Though most Poles (including Bromski) probably associate their country in the late 1960s with shades of gray, the gaudy color correction which is typical for contemporary Polish cinema and films about the ’68 generation spills over in One Way Ticket to the Moon. Before the off-key ending of the film, which throws the story off its course, there is only the sunset and the night – a color palette that stands for the two emotional wavelengths the film operates with: turmoil and tragedy. That these two themes are handled with comedy is likeable, but problematic: subplots and themes, like Adam’s passion for aviation (which makes but for a nice title), are neglected and forgotten. The actors, especially Filip Pławiak (in the role of Adam) and Mateusz Kościukiewicz (Antoni), should be credited with dealing with the erratic narrative relatively well.

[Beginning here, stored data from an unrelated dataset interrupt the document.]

Simulation summary

Q: What does HISS give for a La_Hf center in monoclinic HfO₂ (μ_tot(q = +2) = 3 μB, μ_tot(q = +1) = 2 μB) (remark: the same atoms are lower as another defect; from an extrapolated curve; such values missed their lab check)?
A: The relaxation energy (charge +2, from the geometry of charge +1) is 1.35 eV and the Huang Rhys factor (charge +2, from the geometry of charge +1) is 44.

Q: What does rev-vdW-DF2 give for Ti3MoSi2 (P-3m1, No. 164) (in the unit cell of Ti3MoAl2)?
A: The near-Fermi-level density of states (DOS, window half-width ≈ 0.2 eV) is 0.808 states/eV per atom.

Task: estimate the MS-PBEl result for double perovskite MgLa2GeO6.
Answer: volume 11.9 Å^3/atom

Task: estimate the DFT-HSE06 result for Li2HgCl4 (I-42m, No. 121) (under 0.5 GPa).
Answer: theoretical minimum vertical band gap 4.284 eV

Q: What does DFT-PBEsol give for Zr5Al (Cmmm, No. 65) (remark: without LO-TO splitting)?
A: The top zone-centre optical mode is 252 1/cm.

Q: What does DFT-r2SCAN give for NiAs-type NbS (P63/mmc)?
A: The volume is 15.6 Å^3/atom.
In the lab, it shows a volume of 15.42 Å³/atom (diffraction).

Q: What does revTPSS give for MgB2C2 (Pnnm, No. 58)?
A: The volume is 9.2 Å^3/atom.

Task: estimate the DFT-PBEsol result for BaMg2Sb2O8 (R-3, No. 148).
Answer: volume 14.1 Å^3/atom

Q: What does DFT-PBEsol give for LiSeSbS (Pm, No. 6) (in the unit cell of LiSeAsS) (remark: without LO-TO splitting)?
A: The top zone-centre optical mode is 331 1/cm.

Computed values

Crystal, Space group, System, Functional, Remark, Result
Li₁₀Sr₅Ge₄SiO₂₀, #82, lithium interstitial (Liᵢ), r2SCAN, -, binding energy of one added Li atom -2.70 eV; voltage for one added Li atom -2.70 V; volume that one added Li atom takes up 15.1 Å³; change of the cell's net moment with one Li atom added 0.00 μB; voltage at which the first Li enters -2.70 V
Nb2Mo2O11, P-1, interstitial Li, r2SCAN, may include the filling of a band, binding energy of one added Li atom 2.72 eV; voltage for one added Li atom 2.72 V
lithium metagermanate, #15, lithium interstitial (Liᵢ), r2SCAN, -, binding energy of one added Li atom -2.00 eV; voltage for one added Li atom -2.00 V; volume that one added Li atom takes up 19.3 Å³; change of the cell's net moment with one Li atom added 1 μB
NaLi3GeO4, I41/a, interstitial Li, r2SCAN, -, binding energy of one added Li atom -1.02 eV; volume that one added Li atom takes up 18.1 Å³; voltage for one added Li atom -1.02 V; change of the cell's net moment with one Li atom added 0.00 μB; voltage at which the first Li enters -1.02 V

Q: What does RPBE//r2SCAN+rVV10 give for the etch step (*O)2SiF2 + HF(g) + HF(g) → (*O)SiF3 + *OH + HF(g) (HF breaking the Si-O back bond, with a second HF as the proton's relay; once the site has reacted with 1 HF) on a-SiO$_2$ surface, OH coverage 4.1 nm⁻² (site with one Si atom initially bonded to two F (1.57, 1.57 Å) and two O (1.61, 1.61 Å), 1.45 nm² surface cell) (remark: not checked against measurements; one patch of a glass that a learned potential made; one site of one small amorphous model; the surface is metastable, as it has a lower form)?
A: The combined adsorption energy of the two reactant molecules before reaction (negative = exothermic) is -0.66 eV, the reaction energy from the separated reactants to the separated products is -0.38 eV, the overall reaction energy at the most favorable site found, separated reactants to separated products is -0.44 eV, the energy of the adsorbed product state with respect to the separated reactants is -0.56 eV and the energy to desorb the gaseous product is 0.18 eV.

The film’s principal weakness is its frivolous handling of a complex period in Poland’s past. In truth, Bromski’s protagonist never runs the risk of encountering moral dilemmas. Conveniently, the discovery of manhood coincides with the discovery of the state’s illegitimacy (until then, Adam is less convinced of the latter than his insolent brother) – the woman to whom he loses his virginity is also harassed by an alcoholic state official. By reaching the narrative goal of the story, Adam thus unveils and imbibes its ideological ones. Still, the film’s message is not that young Poles in the late ’60s rebelled, at least in part, in want of sex, drugs and rock’n’roll. It is that being young always meant being at odds with the system (this, one may add, might have been somewhat convincing had Bromski used drugs or rock’n’roll as his central motive – not sex).

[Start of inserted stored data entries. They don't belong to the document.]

La2Fe2CSi2 (No. 12) | GGA-PBEsol | density of states N(E) averaged over approximately EF ± 0.2 eV: 0.438 states/eV per atom
WIr2Co (Amm2) | MS-B86bl | volume: 13.5 A^3/atom
elpasolite Cs2KCoF6 | MACE-MPA-0 (machine-learned potential) | volume: 20.7 A^3/atom
K2CdGe (Cmcm) | DFT-LDA (remark: without LO-TO splitting) | highest Γ-point phonon frequency: 234 1/cm
Cd4S3Te (C2/c) | PET-OMat-S (machine-learned potential) | lowest zone-center optical phonon frequency (negative if imaginary): -39.81 1/cm
Pb4SnSe2Te3 (No. 166), (0001) in-plane biaxial strain of +2.25% | CHGNet 0.3.0 (machine-learned potential) | elastic strain energy: 1.902 meV/atom | direction-averaged in-plane stress σip (positive for tension): 0.438 GPa
In3Ga2P5 (No. 119) | GGA-PBEsol | enthalpy of formation: -0.26 eV/atom
MoTiSSe3 (No. 6) | PBEsol+DMFT | calculated band-gap energy: 0.00 eV
Cd3STe2 (No. 44) | N12-SX | calculated minimum direct energy gap: 1.423 eV
Hf6GeAs2 (P3) | r²SCAN | E_rel (reference: P-62m ordering, 50% unlike pairs): 2.365 meV/atom
Au2Cu3NiGa2 (No. 38) | GGA-PBEsol | bulk modulus: 158 GPa
Sn2TiO4 (No. 135), -1.5% strain applied along the [110] axis | mBEEF | mh* (harmonic average over directions): 0.882 m_0
La2NBi (No. 129) | PBEsol+SOC | density of states N(E) averaged over approximately EF ± 0.2 eV: 0.144 states/eV per atom
Pd6AuAg (P4/mmm) | WC (remark: doubtful) | density of states N(E) averaged over approximately EF ± 0.2 eV: 1.080 states/eV per atom
La2GeBr2 (No. 164) | evGW0@r2SCAN | calculated band-gap energy: 0.69 eV
In2Al6As6BiSb (No. 8) | MACE-MPA-0+D3(BJ) (machine-learned potential) | volume: 25.8 A^3/atom
AlInB8P6Sb4 (No. 6), +2% strain along the [010] axis, no transverse cell relaxation | PET-OMat-S (machine-learned potential) | elastic strain energy: 3.775 meV/atom | uniaxial stress σ (positive in tension): 3.639 GPa
Li4FeN2 (No. 71) | optB86b-vdW | net magnetization: 0.32 μB per atom
AgCuBi2O2Se2 (No. 115) | HSE | calculated band-gap energy: 1.12 eV
C3H3BrN2O3 (No. 11), (001) in-plane biaxial strain of +1% | HSE06+D3 | calculated minimum direct energy gap: 4.341 eV | elastic strain energy: -0.149 meV/atom | direction-averaged in-plane stress σip (positive for tension): 0.150 GPa
C11H13ClN2O (No. 2), +1.5% strain applied along the [100] axis | DFT-LDA | calculated minimum direct energy gap: 3.240 eV
YZnAl (No. 44), in the YZnGa lattice | GGA-PBEsol | calculated band-gap energy: 0.00 eV
CsMnCl3 (No. 221) | GGA-PBEsol (remark: doubtful) | electron effective mass: 3.71 m_0
MgCd4S3Te2 (R3m), on the lattice of MgZn4S3Te2 | GGA-PBEsol (remark: doubtful: the gap is so narrow that the bands may be inverted) | electron effective mass: 0.13 m_0
CsFeSb (No. 129), pressure: 4 GPa | mBEEF | net magnetization: 0.00 μB per atom
AlBNP (No. 12), pressure: 5 GPa | vdW-DF2 | volume: 13.3 A^3/atom
NiCoSe3 (No. 36) | GGA-PBEsol | volume: 16.0 A^3/atom
Au2AsPS8 (P-4) | GGA-PBEsol | density ρ: 4.883 g/cc | nearest-neighbor distance averaged over all atoms: 2.190 Å | lattice parameter a: 6.790 Å | unit-cell parameter c: 5.579 Å | mean radius of the first coordination shell around the sulfur site: 2.157 Å
Ga8Te3Se (No. 38) | GGA-PBEsol | density of states N(E) averaged over approximately EF ± 0.4 eV: 0.298 states/eV per atom
RbYIn2Br6 (No. 146) | WC | calculated band-gap energy: 3.24 eV
Sr2SiO4 (I4/mmm) | GLLB-SC | calculated minimum direct energy gap: 8.204 eV
MgHg2S3 (Cm) | HSE | enthalpy of formation: -0.68 eV/atom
DFT results

Crystal, Space group, Method, Elastic-constant Debye temperature TD [K]
tetragonal Hf₂CN, P4/mmm, r2SCAN, 560.8
orthorhombic HfScGaAl, Imma, MACE-MPA-0 (machine-learned potential), 353.4
trigonal Cd₂HgSe₂S, P3m1, PET-OMat-S (machine-learned potential), 177.0
monoclinic Ga₃PAsSb, Cm, PBE, 317.7
monoclinic In₂AlN₂P, Cm, SevenNet-0+D3(BJ) (machine-learned potential), 305.4
rhombohedral CsKH₆SnO₆, R3, MACE-MPA-0 (machine-learned potential), 203.4
monoclinic Sn₂SiGe₃, Cm, PET-OMat-S (machine-learned potential), 288.3
Li4BaN2, I41/amd, PBEsol, 356.3
Ga2AlNP2, Cm, PET-MAD-S 1.6 (machine-learned potential), 516.6
trigonal SnSi₂Ge₃, P3m1, PBEsol, 353.0
SnGeSi2O8, P1, rigid-ion Morse (force field), 300.6
TiSiC2, R3m, PBE, 647.8
monoclinic Mg₆S₂Se₃Te, Pm, MACE-MPA-0 (machine-learned potential), 267.8
Nb5W3C8, I4/mmm, PET-OMat-S (machine-learned potential), 577.9
monoclinic ZnCdV₂O₇, C2, PBEsol, 328.3
monoclinic Bi₈Te₅Se, P2/m, PET-OMAD-S+D3(BJ) (machine-learned potential), 143.3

Calculated properties

Task: estimate the transition-state theory on rev-vdW-DF2//r2SCAN+rVV10 result for the reaction O-H* + Ru(EtCp)2 → O-Ru(EtCp)* + EtCpH (Ru(EtCp)2 = bis(ethylcyclopentadienyl)ruthenium) at a full inhibitor layer of 1,3-dimethylimidazol-2-ylidene (bound by IMe + H* → C5H9N2*; 0.7 per nm²) on OH-terminated amorphous SiO2 (4.1 OH nm⁻²) (1.45 nm² surface unit cell, gas-phase pressure of 10 Pa) (remark: not checked against measurements; one patch of a glass that a learned potential made; the slab has a lower form; with estimated vibrations).
Answer: Arrhenius activation energy referenced to the adsorbed state at 250 °C 2.01 eV, log10(k/s⁻¹) from the adsorbed state at 250 °C -8.3, log10 of the reverse rate constant in s⁻¹ at 250 °C 4.4, Arrhenius-form activation energy for release of the gaseous product from the surface at 250 °C 1.65 eV, log10 k in s⁻¹ for the product desorption step at 250 °C 1.8 and log10 of the forward turnover frequency in s⁻¹ at 250 °C, neglecting the reverse reaction -13.9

Formula & System & Theory & Remark & Result \\
\hline
the gas-phase dissociative ionization e⁻ + PI → P + I⁺ + 2 e⁻ & - & r2SCAN-D4//ωB97X-D3(BJ) & not checked against measurements & thermochemical threshold at 0 K 12.72 eV \\
bare molybdenum(110) & inhibitor layer of acetone (bound by acetone → C3H5O* + ½ H2), 1.54 nm² cell & r2SCAN+rVV10 & this method missed its lab check on layers' densities and losses & reaction energy per newly adsorbed molecule as the surface density rises from 0 to 0.7 molecules/nm² -2.11 eV; reaction energy per newly adsorbed molecule as the surface density rises from 0.7 to 1.3 molecules/nm² -2.09 eV; reaction energy per newly adsorbed molecule as the surface density rises from 1.3 to 2 molecules/nm² -2.11 eV; reaction energy per newly adsorbed molecule as the surface density rises from 2 to 2.6 molecules/nm² -2.11 eV; reaction energy per newly adsorbed molecule as the surface density rises from 2.6 to 3.3 molecules/nm² -1.77 eV; reaction energy per newly adsorbed molecule as the surface density rises from 3.3 to 3.9 molecules/nm² -1.65 eV \\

Surely, this is no pattern unique to Poland, or films. In Sonnenallee, a German GDR-comedy from 1999 in which a group of friends is similarly poised between romantic ambitions and state oppression, Micha and his friend Mario turn into quasi-dissidents by imitating their girlfriends-to-be, while most first-person shooters reward the player with narrative denouements that are ideologically inspired (in the US, which has the biggest video game industry in the world, the end of first-person-shooters often connotes “If you win, America wins!”). Problematically, One Way Ticket to the Moon has serious historical ambitions. Rather than predicating things of the Polish youth in 1969, the viewer is told that what he is presented with is in fact the Polish youth in ’69. That the Polish Film Institute supports such projects is both unfortunate and odd. Young viewers not familiar with the People’s Republic will wonder how their grandparents could survive in a country as oppressive as that depicted in Bromski’s film. Moreover, they should inquire how that country itself survived if seemingly everyone in Poland was against it – that is, except for soldiers, high officials and people who were “forced” to collaborate, as one character from the film puts it. To remove such riddles, they must realize that Polish directors love to generalize, turning parts into wholes. Thus, the fact that Poland was hostile towards the Nazi occupation is often translated as meaning that everybody in Poland actively resisted it (other films, like In Darkness, illustrate the incremental moral wakening of former antisemites). On the other hand, One Way Ticket to the Moon is indeed informative in revealing how Poles, including Bromski, like to remember their past; characters from Polish films seem to forebode which course their history will take: usually, they act in line with the way we would like them to have acted from today’s perspective.